Passage >>

[systemd-devel] /etc/machine-id handling in a non-initrd / embedded environment ?!?!

Mantas Mikulėnas grawity at gmail.com
Fri Dec 27 04:04:03 PST 2013


On Fri, Dec 27, 2013 at 12:35 PM, Holger Schurig
<holgerschurig at gmail.com> wrote:
> Hi all,
>
> I'm using systemd for embedded devices. The kernel is compiled for the
> target and I don't need / use an initrd, as all device drivers are
> known beforehand and I like the faster boot speed. That means that /
> is mounted read-only when systemd starts.
>
> However, systemd (and also journald, as it uses machine_id_setup) has
> a handling of /etc/machine-id that doesn't fit here. In effect,
> systemd+journald won't run in a system where root is readonly at boot
> time and where no /run exists because no initrd did run.
>
>
> What happens currently?
>
> 1. It tries to open /etc/machine-id and fails, because at that point
> in time /etc isn't writable.

Instructions to follow >> In the message about /etc/machine-id handling, how is / said to be mounted when systemd starts?

Available data >>

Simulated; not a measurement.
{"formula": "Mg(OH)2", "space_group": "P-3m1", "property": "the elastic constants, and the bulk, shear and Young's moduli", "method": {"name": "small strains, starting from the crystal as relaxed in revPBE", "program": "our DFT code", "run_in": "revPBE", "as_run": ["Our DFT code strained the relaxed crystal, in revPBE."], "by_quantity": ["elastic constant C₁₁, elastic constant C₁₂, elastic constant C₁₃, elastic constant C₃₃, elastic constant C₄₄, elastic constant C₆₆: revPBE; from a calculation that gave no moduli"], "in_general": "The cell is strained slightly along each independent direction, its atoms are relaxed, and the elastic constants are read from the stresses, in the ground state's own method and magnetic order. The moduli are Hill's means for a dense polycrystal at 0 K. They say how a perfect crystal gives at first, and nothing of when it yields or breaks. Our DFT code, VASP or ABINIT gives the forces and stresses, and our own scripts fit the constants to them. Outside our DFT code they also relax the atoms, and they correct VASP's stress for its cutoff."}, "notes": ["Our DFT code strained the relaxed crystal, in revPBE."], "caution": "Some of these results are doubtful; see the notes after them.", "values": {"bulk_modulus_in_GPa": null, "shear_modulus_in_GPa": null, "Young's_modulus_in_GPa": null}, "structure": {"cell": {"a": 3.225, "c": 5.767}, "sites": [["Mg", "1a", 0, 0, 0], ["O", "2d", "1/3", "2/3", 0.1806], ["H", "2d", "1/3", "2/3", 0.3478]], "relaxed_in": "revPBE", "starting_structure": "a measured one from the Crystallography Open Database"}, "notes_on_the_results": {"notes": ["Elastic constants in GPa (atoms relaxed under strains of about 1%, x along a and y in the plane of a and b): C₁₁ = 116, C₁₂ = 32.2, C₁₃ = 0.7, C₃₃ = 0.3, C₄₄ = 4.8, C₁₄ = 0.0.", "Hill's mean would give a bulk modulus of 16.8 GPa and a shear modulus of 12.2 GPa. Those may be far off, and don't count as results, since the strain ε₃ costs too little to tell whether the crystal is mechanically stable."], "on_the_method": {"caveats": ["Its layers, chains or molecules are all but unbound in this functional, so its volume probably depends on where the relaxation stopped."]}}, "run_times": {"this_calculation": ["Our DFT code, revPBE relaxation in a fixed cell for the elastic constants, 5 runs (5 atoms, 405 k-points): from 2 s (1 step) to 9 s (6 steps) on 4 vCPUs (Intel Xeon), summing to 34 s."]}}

Response below >> It is mounted read-only.